My outrage at the “senior government official” who’s been leaking public-service costings that seem designed to embarrass the Liberals at the Special Blue-Chip EI-EI-O Panel is consummate. If it’s the senior government official I think it is, and honestly I have no way to know, but if it is, then it’s the same guy who told me nothing good can come of this committee if the parties negotiate in public. So, you know, boo.

But my outrage is a bit confused this morning, because since I read about the senior-government-official leak last night, I’ve discovered this story in this morning’s Le Devoir (mostly behind a subscriber wall, sorry) which suggests somebody’s been leaking public-service costings that seem designed to help the Liberals. I’m thinking probably not a senior government official.

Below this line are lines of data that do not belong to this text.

Approximate values from a learned model for real and hypothetical materials (not simulated directly):

Calculations on BaSe2Bi2 [#123] with ML-r2SCAN yield an electrical resistivity at 300 K of 65 uOhm cm.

* InP4Se10S (P1): ML-r2SCAN+rVV10 shifted to the HSE06 gap n(0) 2.85
* Ir2Mn5 (No. 12): ML-r²SCAN volume 13.8 Å^3/atom
* Li2ZnO2 (C2/c), at 300 K: ML-r²SCAN isochoric heat capacity per unit volume 3.14 MJ/(m³ K)
* CaF3Nb3O3 (No. 99): ML-r²SCAN largest energy harvesting figure of merit e31,f²/ε 1.02 GPa
* BaF2(111) on a SiC(110) (F-43m) substrate: ML-r2SCAN+rVV10 with HSE06 band edges conduction band offset (film relative to the substrate) 1.74 eV
* MnZrF6 (Fm-3m): ML-r2SCAN+U+rVV10 cV(298 K) 0.646 kJ/(kg K)
* IrMnO6Rb (No. 149), at 300 K: ML-r2SCAN+U lattice thermal conductivity κL for 100 nm grains 3.48 W/m-K
* O3SbY (No. 15): ML-r2SCAN+U and HSE06 refractive index anisotropy (Δn) 0.078
* BaCa2Zr2TeO10 (C2/m): ML-r²SCAN conduction-band polaron binding energy 185 meV
* Ga3ScSi12TeY3 (No. 107): ML-r²SCAN real part of the dielectric constant at a wavelength of 633 nm -0.2
* Pb(111) on NbN(110) (rock salt structure): ML-r2SCAN+rVV10 equilibrium interface separation deq 2.43 Å
* Be2GeO4 (No. 31), at 300 K: ML-r2SCAN+U phonon frequency below which 50% of the heat is carried 101 cm-1
* Au2IrZn3 (No. 65): ML-r²SCAN dielectric loss factor ε″ at 633 nm wavelength 14.4
* In4RhSc5 (No. 123): ML-r²SCAN interband part of Im ε(ω) at a photon energy of 1 eV 24.2
* glaserite-type LuO8Rb3V2: ML-r²SCAN Fröhlich coupling constant α for electrons 5.8
* Er7Zn2Te2 (C2/m): ML-r²SCAN DOS at the Fermi level 0.63 per eV per atom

According to ML-DFT-r2SCAN, O2IrIn (space group F-43m) has an elastic tensor component C11 of 241 GPa.
According to ML-r2SCAN+rVV10, Ag3PdSe2Te2 (space group C2) has an elastic tensor component C11 of 71 GPa.
At the ML-DFT-r2SCAN level, Zr5AgSn3 (space group P63/mcm) shows an elastic tensor component C11 of 207 GPa.
According to ML-DFT-r2SCAN, La2Fe2Al3 (space group C2/m) has an elastic tensor component C11 of 109 GPa.
At the ML-DFT-r2SCAN level, Pr2As4ClO8F (space group P3) shows an elastic tensor component C11 of 103 GPa.
At the ML-DFT-r2SCAN level, MgRuNbO6 (space group P42nm) shows an elastic tensor component C11 of 240 GPa.
According to ML-r2SCAN+U, Cr4OF11 (space group P2) has an elastic tensor component C11 of 105 GPa.
At the ML-DFT-r2SCAN level, LaInGa4BRu2 (space group Ibam) shows an elastic tensor component C11 of 203 GPa.
According to ML-DFT-r2SCAN, Zn3In2O6 (space group P21/m) has an elastic tensor component C11 of 207 GPa.
According to ML-DFT-r2SCAN, ZnBeTe2 (space group Pna21) has an elastic tensor component C11 of 101 GPa.
According to ML-DFT-r2SCAN, Ag2BeGeTe4 (space group I-4) has an elastic tensor component C11 of 65 GPa.
According to ML-DFT-r2SCAN, Mg2AgB3 (space group R3m) has an elastic tensor component C11 of 326 GPa.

- tetragonal ordered Al₂CSe₀.₅S₀.₅ (I-4): ML-r²SCAN vibrational free energy (298 K) 48 meV/atom
- hexagonal BiNiS₇Y₃ (P6₃): ML-r²SCAN vibrational free energy (298 K) -15 meV/atom
- orthorhombic Ca₂LaS₃ (Immm): ML-r²SCAN vibrational free energy (298 K) -12 meV/atom
- cubic CCl₃LiN₂Sr₂ (Fd-3m): ML-r²SCAN vibrational free energy (298 K) 13 meV/atom
- Ba2CoNbO6 (Fm-3m): ML-r2SCAN+U vibrational free energy (298 K) 32 meV/atom
- Na2BTeO4F3 (P-1): ML-r²SCAN vibrational free energy (298 K) 44 meV/atom
- monoclinic CaO₆PtSr₂ (P2₁/c): ML-r²SCAN vibrational free energy (298 K) 21 meV/atom
- tetragonal Bi₂Co₃Ge₃Rh₂Sr₅ (P4/nmm): ML-r2SCAN+rVV10 vibrational free energy (298 K) -40 meV/atom
- rhombohedral AlBi₂Zn (R3m): ML-r2SCAN+rVV10 vibrational free energy (298 K) -55 meV/atom
- OsSe2 (Pnnm): ML-r²SCAN vibrational free energy (298 K) -5 meV/atom
- tetragonal Nb₂₁S₈ (I4/m): ML-r²SCAN vibrational free energy (298 K) -2 meV/atom
- orthorhombic F₃K₂NdO₄S (Pbcn): ML-r2SCAN+U vibrational free energy (298 K) 26 meV/atom
- SbCa2 (P6/mmm): ML-r²SCAN vibrational free energy (298 K) -42 meV/atom
- monoclinic La₄O₂₁Pa₄Se₃Sr₈ (P2₁/c): ML-r²SCAN vibrational free energy (298 K) 2 meV/atom
- orthorhombic CaO₅Zn₄ (Cmcm): ML-r²SCAN vibrational free energy (298 K) 24 meV/atom
- NASICON-type KO₁₂P₃Zr₂: ML-r²SCAN vibrational free energy (298 K) 60 meV/atom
{"formula": "Ag7AuCu16Cs8Se32", "sg": "#1", "xc": "ML-r2SCAN+rVV10", "net spin moment [μB/atom]": 0.000}
{"formula": "CdMoSe4", "sg": "P63", "case": "Se on Mo's site", "xc": "ML-HSE06", "remark": "further charges may be stable", "(0/-) thermodynamic transition level below the conduction band edge [eV]": 0.54}
{"formula": "Zr3NbTi4", "sg": "#47", "xc": "ML-r2SCAN", "total solar absorptance of an opaque surface [%]": 37.3}
{"formula": "Fe3LiNa2O6", "sg": "#1", "xc": "ML-r2SCAN+U", "Pugh's ratio B/G": 2.04}
{"formula": "Mg3Al16PdRh4", "sg": "Ima2", "xc": "ML-r2SCAN", "ρ_0λ product [×10⁻¹⁶ Ω m²]": 22.7}
{"formula": "Zn12La", "sg": "#139", "xc": "ML-r2SCAN", "incompressibility K [GPa]": 88}
{"formula": "TiSn4C5", "sg": "#87", "xc": "ML-r2SCAN", "lattice vibrational free energy at 200 K [meV/atom]": 55.5}
{"formula": "Ca3Ir4Al7", "sg": "C2/m", "xc": "ML-r2SCAN", "reflectance at the dip [%]": 50.1}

Neural-network predictions for real and hypothetical materials.

compound, symmetry, theory, optical anisotropy Δn in the long-wavelength limit
AsGeKO7Ti, P-1, ML-r²SCAN shifted to the HSE06 gap, 0.10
Formula & Space group & Case & Method & Remark & Result \\
\hline
Rh2Co3Pd & Cmmm & (010) surface & ML-DFT (r2SCAN) & - & surface energy σ 2.01 J/m^2 \\
Y2RuCuPt & Imm2 & - & ML-DFT (r2SCAN) & - & shear modulus 36.3 GPa \\
Sr2MnGaSe5 & P1 & - & ML-DFT (r2SCAN) & - & predicted bandgap energy 0.21 eV \\
a-Mg2Ta2O7 on GaN & - & - & ML-r2SCAN with hybrid band edges & a learned potential made the glass; this method failed a lab check & conduction-edge offset (Mg2Ta2O7 relative to GaN) 1.67 eV \\
Y5MnAu2Se5 & Cmm2 & - & ML-DFT (r2SCAN) & - & predicted bandgap energy 0.00 eV \\
Nd2B6O10(OH)4·H2O & C2/c & - & ML-hybrid DFT (HSE06) & 4f levels left out & predicted bandgap energy 7.57 eV \\
V2O5 & Pnma & Cl on O's site & ML-hybrid DFT (HSE06) & further charges may be stable & trap level E_t − E_v (+/0) 2.50 eV \\
LiVBa6Se16 & P42/nmc & - & ML-r2SCAN+rVV10 & - & predicted bandgap energy 0.82 eV \\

“According to information obtained by Le Devoir, a federal official was dispatched to put a number on the suggested reformes, and what he said pleased the Liberal members immensely,” Hélène Buzzetti’s story says. “On average, he confirmed to them, the extra unemployed who would now qualify because of the lower admissibility threshold would get $6,900. The bill for Ottawa, already in the red, would therefore not be insurmountable.” Hélène’s story puts the total new cost at $1.1 billion to $1.5 billion per year.

Suddenly quotes like this one from Liberal MP Mike Savage, quoted by the Globe via Aaron, have a shiny new coating of irony:

“But in order for that to happen, there has to be good faith on both sides,” he said, adding that the document the Tories released had a note on it that said “Employment Insurance Working Group not for distribution.” “Then, they ran out and distributed it. I think that speaks for itself,” he said.